Thursday 20 August 2009


It's been a busy summer and I have been very remiss in leaving my blog unattended and out of date for so long.
However a recent trip to Iona will bring my blog back up to date!
Iona is a tiny island situated just off the coast of Mull. We stayed in the Abbey, and for one week lived as part of the Iona community
We ate in the dining room together with friends. We shared the daily tasks
We had time to wander round the Abbey
and explore the island, just one and a half miles wide by three and a half miles long!
drying onions!

There were seaweed eating sheep
and chubby tame lambs
wild flower meadows
and rock pools to peer in - crystal clear and blue
The highlight for me was a boat trip out to Staffa
The Cormorants (or were they Shags?) came to wave us off, as did the seals but my pictures didn't quite turn out!

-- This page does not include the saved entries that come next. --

First-principles data

At the DFT (r2SCAN) level, the (110) surface of B2 TiCo (Pm-3m) (ending in TiCo over TiCo) shows an outward relaxation of surface Co atoms relative to the slab center of -0.22 angstrom and an outward relaxation of surface Ti atoms relative to the slab center of 0.05 angstrom.
According to DFT (r2SCAN), a vacancy of As next to interstitial H in zinc-blende AlAs (F-43m) has a binding energy for (V_As-Hᵢ) (q = +2) formed from V_As (q = +1) + Hᵢ (q = +1) (> 0 is attractive) of 1.55 eV, a binding energy for (V_As-Hᵢ) (q = 0) formed from V_As (q = +1) + Hᵢ (q = -1) (> 0 is attractive) of 1.85 eV, a binding energy for (V_As-Hᵢ) (q = -1) formed from V_As (q = 0) + Hᵢ (q = -1) (> 0 is attractive) of 1.44 eV and a binding energy for (V_As-Hᵢ) (q = -2) formed from V_As (q = -1) + Hᵢ (q = -1) (> 0 is attractive) of 0.85 eV.
According to r²SCAN+rVV10, a TeSe₂(01-18) slab (R-3m, rhombohedral) (top layer Se, then Te) has an outward relaxation of surface Se atoms relative to the slab center of -0.02 angstrom.
At the DFT (r2SCAN) level, an orthorhombic manganese phosphide(100) slab (Pnma, orthorhombic) (top layer P, then Mn and, on the other side, top layer P, then 2 Mn) shows an average surface formation energy of 2.03 J/m² and a half the trace of the mean surface stress tensor (tensile positive) of 0.0 N/m.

r2SCAN meta-GGA gives a Cu1 Li1 Sr1(001) slab [Pnma, orthorhombic] an E_surf of 0.61 J/m2.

Fingal's cave on the island of Staffa made famous by Mendelssohn's Hebridean overture
Looking in
and looking out
outside was where the real beauty lay - mainly because due to a technical hitch getting my camera settings wrong! my inside cave pictures went the same way as my seal pictures!
A doodle bug!
                                   I couldn't look down, I lay on my tummy and could only look out!
This is yet another spectacular part of the highlands and a 'must' place to visit.

Thursday 6 August 2009


 This isn't a very clear picture I'm afraid, clicking on it will enlarge it. I was sorting out some paper work and paying some bills this morning when I became aware of a sort of a commotion and bird noise outside. I looked out of the window on the upstairs landing and saw dozens of swallows looping the loop and circling round the house, chattering and tripping over each other vying for places on the upstairs window ledges. I grabbed the camera and hurried out in the garden. Trying not to get to near to the house I managed to get this shot, hand holding the camera above my head, and pointing in the general direction of the noise!
Swallows are the most delightful birds, nimble graceful and pretty. They must have been feeding on insects, resting for a moment, before circling round the house and up into the sky. Eventually the flock moved on further up the hill behind the house. It's incredible to think that in a month or two these little birds will be flying to the desert regions of Africa and beyond.
A letter came on Tuesday from The British Trust for Ornithology thanking me for taking the time to report my ringed bird. I haven't heard about the second one yet. The first one found in April (not May as I remembered) was female and ringed in Ullapool in December 08. She was one year and four months old.She had flown a distance of 7km and lived for a total of 104 days, since being ringed, before pegging out underneath the bird feeder in the garden! I understand that the British Museum is used on the ring as an address for its familiarity in other countries
Poor little siskin. She wasn't very old. I wonder why she didn't just settle in an Ullapool garden?